*WHAT YOU WILL DO:* Reproduce, exactly and in full, only the lines below from the one containing "Answer: computed E_gap 3.6 eV" through the one containing "A: The computed lowest".

──────── DATASET EXCERPTS

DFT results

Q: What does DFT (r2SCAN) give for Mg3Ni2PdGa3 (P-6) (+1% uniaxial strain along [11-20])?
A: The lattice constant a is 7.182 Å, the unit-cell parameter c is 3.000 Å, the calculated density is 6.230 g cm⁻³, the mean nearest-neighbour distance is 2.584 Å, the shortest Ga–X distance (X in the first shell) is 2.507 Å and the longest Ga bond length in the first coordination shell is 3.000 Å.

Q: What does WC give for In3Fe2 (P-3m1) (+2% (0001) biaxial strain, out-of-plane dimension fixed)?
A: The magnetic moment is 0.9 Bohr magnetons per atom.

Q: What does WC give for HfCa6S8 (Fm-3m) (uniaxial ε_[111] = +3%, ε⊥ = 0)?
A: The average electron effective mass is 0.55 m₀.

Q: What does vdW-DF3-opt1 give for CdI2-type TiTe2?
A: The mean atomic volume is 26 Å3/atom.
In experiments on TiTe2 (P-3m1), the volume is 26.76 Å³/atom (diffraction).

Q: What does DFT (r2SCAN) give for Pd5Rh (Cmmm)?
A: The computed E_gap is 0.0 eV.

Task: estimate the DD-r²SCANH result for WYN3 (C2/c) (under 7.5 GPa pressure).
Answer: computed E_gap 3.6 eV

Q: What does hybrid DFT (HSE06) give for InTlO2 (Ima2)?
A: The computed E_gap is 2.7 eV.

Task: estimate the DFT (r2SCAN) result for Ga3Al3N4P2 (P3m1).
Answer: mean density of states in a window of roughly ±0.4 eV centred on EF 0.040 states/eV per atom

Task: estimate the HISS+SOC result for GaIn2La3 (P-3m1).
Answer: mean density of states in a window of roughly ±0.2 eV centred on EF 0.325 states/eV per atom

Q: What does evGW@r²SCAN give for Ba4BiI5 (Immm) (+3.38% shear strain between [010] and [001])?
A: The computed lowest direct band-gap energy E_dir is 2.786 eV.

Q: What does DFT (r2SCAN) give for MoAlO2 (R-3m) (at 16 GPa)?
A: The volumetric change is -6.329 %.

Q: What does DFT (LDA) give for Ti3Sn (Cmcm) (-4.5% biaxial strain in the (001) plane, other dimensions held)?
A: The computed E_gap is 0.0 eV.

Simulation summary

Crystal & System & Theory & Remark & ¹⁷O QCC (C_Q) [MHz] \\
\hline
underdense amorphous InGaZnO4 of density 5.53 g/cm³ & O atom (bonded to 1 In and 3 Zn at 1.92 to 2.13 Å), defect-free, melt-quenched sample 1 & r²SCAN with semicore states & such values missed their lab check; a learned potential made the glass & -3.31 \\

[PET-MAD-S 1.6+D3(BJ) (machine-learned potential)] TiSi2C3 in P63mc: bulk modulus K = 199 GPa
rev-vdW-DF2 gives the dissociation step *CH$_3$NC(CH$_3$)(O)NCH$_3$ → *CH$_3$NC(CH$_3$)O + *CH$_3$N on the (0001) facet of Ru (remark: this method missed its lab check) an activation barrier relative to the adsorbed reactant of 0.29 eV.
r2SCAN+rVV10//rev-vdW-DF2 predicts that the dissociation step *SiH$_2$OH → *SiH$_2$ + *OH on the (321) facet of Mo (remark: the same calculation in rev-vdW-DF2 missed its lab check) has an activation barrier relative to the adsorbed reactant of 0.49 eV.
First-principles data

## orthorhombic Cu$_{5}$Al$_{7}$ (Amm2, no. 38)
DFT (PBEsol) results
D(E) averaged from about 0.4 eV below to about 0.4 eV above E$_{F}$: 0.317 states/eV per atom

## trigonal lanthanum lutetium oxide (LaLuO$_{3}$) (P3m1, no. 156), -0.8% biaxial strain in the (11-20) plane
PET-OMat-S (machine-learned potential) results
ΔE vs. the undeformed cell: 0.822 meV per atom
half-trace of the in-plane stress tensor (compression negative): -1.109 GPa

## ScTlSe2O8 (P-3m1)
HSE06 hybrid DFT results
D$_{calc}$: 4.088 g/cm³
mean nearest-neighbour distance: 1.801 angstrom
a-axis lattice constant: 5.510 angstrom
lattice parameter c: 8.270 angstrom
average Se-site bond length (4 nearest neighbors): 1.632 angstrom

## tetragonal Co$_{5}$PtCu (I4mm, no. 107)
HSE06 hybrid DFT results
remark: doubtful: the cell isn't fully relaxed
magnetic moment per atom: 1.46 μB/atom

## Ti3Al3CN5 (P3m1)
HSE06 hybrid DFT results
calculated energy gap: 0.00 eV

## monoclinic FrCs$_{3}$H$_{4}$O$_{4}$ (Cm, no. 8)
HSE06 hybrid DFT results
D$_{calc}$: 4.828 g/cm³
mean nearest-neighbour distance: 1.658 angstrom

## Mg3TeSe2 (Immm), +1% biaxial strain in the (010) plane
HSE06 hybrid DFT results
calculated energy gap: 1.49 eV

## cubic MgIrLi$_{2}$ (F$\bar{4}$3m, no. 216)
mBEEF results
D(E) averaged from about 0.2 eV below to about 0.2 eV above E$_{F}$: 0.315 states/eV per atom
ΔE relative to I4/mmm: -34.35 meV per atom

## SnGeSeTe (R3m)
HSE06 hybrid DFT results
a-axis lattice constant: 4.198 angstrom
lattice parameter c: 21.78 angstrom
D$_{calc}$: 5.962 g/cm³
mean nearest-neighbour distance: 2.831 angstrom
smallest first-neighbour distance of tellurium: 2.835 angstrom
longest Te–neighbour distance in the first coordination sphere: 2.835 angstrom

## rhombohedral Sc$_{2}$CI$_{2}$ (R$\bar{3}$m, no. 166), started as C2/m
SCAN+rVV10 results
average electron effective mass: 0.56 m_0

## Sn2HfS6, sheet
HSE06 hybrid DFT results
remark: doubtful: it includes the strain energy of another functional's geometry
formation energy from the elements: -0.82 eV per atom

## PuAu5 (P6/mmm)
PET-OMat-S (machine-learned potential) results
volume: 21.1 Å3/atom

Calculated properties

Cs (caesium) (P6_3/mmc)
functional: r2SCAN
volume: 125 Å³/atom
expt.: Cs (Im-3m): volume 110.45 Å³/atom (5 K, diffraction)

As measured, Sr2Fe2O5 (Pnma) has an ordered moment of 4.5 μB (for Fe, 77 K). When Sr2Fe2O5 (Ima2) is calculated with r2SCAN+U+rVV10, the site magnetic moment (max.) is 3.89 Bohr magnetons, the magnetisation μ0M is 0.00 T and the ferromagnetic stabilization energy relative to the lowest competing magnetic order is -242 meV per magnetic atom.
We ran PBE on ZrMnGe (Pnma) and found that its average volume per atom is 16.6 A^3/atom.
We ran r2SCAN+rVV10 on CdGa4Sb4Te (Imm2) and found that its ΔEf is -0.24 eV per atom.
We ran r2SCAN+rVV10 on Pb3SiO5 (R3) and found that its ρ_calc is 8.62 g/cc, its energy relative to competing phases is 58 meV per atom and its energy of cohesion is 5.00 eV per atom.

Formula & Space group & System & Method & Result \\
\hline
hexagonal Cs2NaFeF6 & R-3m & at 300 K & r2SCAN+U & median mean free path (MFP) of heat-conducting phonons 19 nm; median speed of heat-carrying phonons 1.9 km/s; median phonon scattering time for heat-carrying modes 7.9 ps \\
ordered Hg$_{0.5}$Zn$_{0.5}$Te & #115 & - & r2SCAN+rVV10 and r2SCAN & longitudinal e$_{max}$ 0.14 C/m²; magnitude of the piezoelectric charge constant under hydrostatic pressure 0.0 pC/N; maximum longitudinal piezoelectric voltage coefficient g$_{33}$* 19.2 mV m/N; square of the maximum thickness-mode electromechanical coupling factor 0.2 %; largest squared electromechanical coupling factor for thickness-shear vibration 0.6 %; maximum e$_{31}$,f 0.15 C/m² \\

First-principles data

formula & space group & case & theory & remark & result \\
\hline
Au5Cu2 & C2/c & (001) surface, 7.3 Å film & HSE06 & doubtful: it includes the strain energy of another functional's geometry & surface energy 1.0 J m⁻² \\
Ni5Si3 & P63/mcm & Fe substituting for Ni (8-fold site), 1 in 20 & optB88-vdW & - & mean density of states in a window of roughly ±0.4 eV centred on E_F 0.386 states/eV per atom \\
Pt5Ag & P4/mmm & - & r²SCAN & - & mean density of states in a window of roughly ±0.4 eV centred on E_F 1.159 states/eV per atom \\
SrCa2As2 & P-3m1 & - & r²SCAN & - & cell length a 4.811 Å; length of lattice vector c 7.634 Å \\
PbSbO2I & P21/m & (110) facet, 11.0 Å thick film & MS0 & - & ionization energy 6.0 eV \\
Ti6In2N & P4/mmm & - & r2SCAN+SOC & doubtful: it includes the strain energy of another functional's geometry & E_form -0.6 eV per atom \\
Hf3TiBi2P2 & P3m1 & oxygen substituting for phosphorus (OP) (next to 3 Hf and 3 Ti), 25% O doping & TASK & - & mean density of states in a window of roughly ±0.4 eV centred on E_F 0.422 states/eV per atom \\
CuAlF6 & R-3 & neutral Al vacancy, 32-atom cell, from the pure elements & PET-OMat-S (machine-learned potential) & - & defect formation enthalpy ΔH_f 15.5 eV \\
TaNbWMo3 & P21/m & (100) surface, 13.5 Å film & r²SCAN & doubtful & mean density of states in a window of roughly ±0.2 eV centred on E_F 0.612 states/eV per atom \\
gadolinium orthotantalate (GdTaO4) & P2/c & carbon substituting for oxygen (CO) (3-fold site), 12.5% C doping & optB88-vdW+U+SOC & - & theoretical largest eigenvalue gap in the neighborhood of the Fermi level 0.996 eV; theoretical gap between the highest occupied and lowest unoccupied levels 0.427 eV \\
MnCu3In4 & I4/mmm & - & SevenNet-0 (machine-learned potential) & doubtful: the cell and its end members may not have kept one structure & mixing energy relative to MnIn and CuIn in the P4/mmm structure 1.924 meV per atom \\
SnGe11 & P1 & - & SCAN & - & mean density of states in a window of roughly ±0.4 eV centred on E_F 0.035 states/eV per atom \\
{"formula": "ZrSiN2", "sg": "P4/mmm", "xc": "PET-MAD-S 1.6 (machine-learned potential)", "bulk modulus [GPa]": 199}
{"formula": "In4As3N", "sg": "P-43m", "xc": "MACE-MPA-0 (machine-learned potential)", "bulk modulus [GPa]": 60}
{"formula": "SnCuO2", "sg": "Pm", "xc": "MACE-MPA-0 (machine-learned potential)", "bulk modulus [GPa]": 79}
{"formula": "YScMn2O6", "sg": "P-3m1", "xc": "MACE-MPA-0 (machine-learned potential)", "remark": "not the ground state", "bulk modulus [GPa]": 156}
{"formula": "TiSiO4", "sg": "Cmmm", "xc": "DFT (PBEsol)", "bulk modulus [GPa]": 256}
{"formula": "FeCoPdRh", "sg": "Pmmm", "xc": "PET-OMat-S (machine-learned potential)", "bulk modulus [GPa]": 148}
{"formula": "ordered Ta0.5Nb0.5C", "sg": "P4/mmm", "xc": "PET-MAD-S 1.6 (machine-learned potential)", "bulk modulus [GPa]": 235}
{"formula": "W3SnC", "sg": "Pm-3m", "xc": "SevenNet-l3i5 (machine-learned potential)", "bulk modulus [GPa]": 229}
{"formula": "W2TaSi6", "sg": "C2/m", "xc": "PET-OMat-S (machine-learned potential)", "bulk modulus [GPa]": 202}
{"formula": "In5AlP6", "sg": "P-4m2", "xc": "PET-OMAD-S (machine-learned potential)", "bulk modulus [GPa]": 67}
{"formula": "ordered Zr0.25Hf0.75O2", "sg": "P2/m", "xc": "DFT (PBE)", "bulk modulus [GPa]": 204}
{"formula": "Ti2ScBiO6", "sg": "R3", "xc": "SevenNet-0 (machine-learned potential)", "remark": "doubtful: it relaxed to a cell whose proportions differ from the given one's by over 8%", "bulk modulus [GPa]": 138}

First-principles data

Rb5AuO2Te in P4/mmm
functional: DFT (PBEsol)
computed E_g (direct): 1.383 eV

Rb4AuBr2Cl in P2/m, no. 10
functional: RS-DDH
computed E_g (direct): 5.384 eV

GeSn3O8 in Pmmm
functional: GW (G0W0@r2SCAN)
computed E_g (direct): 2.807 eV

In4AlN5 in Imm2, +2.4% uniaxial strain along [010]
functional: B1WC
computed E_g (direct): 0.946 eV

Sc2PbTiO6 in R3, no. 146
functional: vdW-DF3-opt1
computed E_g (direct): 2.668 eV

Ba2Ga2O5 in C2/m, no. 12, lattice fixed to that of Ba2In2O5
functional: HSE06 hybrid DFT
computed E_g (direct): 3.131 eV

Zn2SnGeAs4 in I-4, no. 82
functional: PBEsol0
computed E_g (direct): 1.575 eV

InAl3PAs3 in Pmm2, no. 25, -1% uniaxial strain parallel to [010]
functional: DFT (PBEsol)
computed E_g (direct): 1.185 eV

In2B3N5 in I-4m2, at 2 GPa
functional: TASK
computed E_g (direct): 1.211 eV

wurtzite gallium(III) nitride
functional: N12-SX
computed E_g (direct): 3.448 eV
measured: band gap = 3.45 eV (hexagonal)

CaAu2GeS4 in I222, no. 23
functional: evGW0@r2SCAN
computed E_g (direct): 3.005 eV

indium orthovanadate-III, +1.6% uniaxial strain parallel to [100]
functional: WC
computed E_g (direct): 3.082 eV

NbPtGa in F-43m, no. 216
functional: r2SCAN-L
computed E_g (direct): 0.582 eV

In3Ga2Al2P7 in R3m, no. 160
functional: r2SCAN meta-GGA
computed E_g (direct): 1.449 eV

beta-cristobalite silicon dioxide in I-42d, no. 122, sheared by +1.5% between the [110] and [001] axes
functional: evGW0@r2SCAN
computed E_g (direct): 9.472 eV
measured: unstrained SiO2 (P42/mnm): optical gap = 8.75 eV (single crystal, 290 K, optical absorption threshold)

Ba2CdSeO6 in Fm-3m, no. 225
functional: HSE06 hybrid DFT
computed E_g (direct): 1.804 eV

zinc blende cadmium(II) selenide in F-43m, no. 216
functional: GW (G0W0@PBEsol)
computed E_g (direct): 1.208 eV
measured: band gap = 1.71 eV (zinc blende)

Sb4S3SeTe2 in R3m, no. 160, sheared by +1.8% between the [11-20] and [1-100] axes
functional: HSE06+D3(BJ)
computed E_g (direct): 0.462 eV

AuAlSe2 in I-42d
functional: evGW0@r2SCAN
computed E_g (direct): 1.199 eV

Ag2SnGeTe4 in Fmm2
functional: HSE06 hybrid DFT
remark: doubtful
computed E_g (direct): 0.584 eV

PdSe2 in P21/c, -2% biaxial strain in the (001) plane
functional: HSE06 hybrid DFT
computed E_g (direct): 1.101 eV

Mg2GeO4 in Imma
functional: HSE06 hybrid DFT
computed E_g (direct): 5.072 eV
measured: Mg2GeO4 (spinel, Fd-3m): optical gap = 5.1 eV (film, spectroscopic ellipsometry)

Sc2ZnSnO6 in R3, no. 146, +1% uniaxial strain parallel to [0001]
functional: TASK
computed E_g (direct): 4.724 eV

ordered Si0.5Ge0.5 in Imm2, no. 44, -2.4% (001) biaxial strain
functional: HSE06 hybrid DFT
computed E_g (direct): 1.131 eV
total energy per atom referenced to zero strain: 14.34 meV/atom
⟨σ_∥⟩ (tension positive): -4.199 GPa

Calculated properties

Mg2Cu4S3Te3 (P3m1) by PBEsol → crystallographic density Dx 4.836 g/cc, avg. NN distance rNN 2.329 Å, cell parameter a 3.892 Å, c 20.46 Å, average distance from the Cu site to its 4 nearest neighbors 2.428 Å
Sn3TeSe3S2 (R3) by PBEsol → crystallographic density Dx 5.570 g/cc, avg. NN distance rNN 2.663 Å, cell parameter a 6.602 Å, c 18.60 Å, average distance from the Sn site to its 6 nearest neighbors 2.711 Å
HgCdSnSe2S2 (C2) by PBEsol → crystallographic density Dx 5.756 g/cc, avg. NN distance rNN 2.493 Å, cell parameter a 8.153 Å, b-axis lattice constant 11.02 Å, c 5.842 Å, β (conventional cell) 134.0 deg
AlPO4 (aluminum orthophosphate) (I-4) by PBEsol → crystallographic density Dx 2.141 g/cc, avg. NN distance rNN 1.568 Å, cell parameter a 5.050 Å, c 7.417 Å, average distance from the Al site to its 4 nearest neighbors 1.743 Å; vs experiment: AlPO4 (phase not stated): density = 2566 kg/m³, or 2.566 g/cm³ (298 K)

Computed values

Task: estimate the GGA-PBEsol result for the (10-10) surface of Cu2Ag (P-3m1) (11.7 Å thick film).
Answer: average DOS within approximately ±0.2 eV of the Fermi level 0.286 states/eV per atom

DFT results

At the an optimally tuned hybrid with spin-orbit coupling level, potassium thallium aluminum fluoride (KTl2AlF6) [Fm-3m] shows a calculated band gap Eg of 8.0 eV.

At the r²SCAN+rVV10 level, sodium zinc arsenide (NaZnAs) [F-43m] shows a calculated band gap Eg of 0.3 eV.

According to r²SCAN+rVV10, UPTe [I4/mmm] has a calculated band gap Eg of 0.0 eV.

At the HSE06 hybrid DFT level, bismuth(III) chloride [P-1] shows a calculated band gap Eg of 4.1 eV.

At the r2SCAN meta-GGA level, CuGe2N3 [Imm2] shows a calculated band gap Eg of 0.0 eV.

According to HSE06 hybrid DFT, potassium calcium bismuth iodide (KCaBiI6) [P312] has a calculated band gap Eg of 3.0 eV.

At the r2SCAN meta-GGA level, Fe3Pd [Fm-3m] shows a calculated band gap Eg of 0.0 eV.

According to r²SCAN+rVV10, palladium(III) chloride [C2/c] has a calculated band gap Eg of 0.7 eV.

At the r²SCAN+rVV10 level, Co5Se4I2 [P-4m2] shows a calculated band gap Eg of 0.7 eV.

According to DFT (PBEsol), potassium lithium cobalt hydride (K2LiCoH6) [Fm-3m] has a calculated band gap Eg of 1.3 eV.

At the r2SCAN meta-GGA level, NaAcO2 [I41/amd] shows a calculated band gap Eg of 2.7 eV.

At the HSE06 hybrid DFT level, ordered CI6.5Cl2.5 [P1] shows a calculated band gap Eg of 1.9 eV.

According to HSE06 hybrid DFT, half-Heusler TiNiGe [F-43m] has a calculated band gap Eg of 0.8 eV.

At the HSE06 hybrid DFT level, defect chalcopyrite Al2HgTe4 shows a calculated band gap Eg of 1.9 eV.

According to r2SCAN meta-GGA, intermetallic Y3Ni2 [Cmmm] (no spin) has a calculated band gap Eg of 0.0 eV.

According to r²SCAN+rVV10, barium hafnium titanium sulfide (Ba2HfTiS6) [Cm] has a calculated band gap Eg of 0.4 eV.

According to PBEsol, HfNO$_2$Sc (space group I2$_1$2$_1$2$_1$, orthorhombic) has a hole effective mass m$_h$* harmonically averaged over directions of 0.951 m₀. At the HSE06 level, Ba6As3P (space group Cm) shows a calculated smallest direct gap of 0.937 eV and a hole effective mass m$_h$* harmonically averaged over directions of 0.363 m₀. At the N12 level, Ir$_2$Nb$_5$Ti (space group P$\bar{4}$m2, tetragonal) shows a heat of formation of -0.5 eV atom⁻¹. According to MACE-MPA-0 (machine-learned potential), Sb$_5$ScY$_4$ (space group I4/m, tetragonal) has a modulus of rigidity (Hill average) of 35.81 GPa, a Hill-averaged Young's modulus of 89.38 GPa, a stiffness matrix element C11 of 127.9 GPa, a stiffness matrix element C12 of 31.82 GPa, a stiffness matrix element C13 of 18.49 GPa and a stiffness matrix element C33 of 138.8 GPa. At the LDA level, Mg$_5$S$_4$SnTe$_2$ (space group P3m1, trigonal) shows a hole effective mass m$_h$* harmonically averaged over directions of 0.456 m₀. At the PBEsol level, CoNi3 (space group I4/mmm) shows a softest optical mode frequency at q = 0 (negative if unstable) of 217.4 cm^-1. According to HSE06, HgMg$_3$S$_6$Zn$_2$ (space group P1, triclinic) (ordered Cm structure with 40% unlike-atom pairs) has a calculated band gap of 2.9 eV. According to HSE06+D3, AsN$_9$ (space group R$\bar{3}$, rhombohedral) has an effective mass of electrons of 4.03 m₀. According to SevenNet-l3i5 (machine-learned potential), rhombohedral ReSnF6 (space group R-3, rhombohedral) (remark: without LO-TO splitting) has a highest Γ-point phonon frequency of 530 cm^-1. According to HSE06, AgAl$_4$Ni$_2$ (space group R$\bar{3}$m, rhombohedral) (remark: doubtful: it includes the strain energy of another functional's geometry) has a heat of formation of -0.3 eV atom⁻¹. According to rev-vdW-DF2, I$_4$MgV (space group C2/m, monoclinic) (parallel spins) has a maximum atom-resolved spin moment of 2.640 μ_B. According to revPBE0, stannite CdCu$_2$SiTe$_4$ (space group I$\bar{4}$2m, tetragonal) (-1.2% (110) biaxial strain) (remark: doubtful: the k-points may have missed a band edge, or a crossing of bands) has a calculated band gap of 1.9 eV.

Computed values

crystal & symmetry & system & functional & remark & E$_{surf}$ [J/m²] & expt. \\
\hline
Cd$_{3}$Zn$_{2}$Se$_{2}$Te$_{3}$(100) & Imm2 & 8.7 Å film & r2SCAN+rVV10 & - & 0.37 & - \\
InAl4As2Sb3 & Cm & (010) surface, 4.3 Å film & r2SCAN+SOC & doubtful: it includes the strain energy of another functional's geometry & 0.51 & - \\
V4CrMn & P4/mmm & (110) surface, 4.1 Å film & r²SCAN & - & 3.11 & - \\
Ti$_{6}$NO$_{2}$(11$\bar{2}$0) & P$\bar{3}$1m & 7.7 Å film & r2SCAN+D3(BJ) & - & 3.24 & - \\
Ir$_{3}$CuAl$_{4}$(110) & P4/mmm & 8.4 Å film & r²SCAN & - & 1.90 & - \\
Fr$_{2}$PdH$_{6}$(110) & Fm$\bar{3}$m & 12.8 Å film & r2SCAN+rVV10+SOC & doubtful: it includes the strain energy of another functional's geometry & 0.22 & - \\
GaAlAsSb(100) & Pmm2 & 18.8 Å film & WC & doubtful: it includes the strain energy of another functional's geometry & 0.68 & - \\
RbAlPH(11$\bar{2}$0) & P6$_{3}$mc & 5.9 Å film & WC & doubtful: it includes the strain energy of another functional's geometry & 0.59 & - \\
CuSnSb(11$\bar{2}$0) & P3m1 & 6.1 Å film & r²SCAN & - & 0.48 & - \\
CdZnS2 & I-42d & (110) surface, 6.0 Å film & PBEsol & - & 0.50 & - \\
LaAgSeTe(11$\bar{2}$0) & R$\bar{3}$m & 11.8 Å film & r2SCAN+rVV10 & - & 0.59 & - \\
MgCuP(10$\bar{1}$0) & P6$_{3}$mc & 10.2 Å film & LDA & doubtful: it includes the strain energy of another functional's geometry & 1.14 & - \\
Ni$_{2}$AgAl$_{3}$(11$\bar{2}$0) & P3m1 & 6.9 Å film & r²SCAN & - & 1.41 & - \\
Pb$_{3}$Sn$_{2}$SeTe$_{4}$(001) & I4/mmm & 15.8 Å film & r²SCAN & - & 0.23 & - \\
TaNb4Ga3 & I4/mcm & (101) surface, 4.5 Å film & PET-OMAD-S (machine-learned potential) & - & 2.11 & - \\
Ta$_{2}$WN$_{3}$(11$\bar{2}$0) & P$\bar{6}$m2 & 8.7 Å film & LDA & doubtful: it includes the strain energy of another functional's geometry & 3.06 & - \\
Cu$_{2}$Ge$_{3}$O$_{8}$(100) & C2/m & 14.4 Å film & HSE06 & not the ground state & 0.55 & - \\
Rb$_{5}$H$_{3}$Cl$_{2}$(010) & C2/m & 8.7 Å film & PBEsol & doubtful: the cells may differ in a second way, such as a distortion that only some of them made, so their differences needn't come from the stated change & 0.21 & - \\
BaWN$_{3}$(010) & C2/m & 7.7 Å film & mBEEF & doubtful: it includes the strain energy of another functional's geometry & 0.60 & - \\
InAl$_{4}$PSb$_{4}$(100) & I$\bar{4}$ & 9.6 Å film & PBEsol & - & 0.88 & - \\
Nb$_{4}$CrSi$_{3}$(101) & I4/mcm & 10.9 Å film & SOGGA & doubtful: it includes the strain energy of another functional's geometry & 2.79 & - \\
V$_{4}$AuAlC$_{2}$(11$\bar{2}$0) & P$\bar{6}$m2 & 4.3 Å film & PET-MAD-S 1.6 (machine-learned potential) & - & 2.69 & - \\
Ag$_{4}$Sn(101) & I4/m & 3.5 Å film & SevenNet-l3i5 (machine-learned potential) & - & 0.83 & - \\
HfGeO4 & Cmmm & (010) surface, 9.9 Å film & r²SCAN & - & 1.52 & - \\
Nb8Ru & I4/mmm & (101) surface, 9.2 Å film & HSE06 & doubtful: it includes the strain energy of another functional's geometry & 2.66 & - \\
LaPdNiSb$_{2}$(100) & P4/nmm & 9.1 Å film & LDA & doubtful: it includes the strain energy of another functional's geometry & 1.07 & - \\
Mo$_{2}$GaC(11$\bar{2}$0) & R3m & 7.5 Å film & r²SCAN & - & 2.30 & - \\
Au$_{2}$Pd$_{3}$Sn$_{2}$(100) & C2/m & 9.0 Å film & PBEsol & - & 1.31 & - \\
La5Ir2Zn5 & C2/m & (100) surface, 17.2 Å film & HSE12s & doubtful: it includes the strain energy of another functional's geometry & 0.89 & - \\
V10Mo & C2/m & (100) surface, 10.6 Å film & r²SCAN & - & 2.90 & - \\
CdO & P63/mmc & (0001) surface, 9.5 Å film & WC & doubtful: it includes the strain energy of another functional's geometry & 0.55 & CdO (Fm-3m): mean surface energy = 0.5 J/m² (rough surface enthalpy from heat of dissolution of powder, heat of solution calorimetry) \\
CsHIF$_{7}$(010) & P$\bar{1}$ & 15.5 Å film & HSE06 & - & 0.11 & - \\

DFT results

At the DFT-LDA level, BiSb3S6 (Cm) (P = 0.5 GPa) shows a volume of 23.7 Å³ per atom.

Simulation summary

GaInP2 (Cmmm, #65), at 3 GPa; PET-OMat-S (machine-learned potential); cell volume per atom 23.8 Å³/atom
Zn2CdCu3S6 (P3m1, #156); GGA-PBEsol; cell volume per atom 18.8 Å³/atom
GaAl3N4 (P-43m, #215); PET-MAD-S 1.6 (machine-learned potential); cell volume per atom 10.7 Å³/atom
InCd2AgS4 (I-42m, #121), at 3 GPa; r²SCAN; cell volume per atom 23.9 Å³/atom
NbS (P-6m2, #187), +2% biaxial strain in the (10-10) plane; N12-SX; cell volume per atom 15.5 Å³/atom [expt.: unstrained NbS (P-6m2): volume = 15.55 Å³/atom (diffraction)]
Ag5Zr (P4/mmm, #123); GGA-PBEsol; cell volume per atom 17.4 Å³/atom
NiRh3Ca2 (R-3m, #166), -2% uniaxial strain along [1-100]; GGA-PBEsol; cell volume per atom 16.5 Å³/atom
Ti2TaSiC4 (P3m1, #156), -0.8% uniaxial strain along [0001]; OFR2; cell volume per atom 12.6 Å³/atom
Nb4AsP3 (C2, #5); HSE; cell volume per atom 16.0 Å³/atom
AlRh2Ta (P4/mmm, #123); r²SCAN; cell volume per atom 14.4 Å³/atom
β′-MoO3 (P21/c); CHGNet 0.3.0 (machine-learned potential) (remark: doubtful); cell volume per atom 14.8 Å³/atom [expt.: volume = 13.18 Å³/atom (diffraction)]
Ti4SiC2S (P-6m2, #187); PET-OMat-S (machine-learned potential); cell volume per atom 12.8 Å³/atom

────────────────

*ANSWER TO THIS EXERCISE:*
Answer: computed E_gap 3.6 eV

Q: What does hybrid DFT (HSE06) give for InTlO2 (Ima2)?
A: The computed E_gap is 2.7 eV.

Task: estimate the DFT (r2SCAN) result for Ga3Al3N4P2 (P3m1).
Answer: mean density of states in a window of roughly ±0.4 eV centred on EF 0.040 states/eV per atom

Task: estimate the HISS+SOC result for GaIn2La3 (P-3m1).
Answer: mean density of states in a window of roughly ±0.2 eV centred on EF 0.325 states/eV per atom

Q: What does evGW@r²SCAN give for Ba4BiI5 (Immm) (+3.38% shear strain between [010] and [001])?
A: The computed lowest direct band-gap energy E_dir is 2.786 eV.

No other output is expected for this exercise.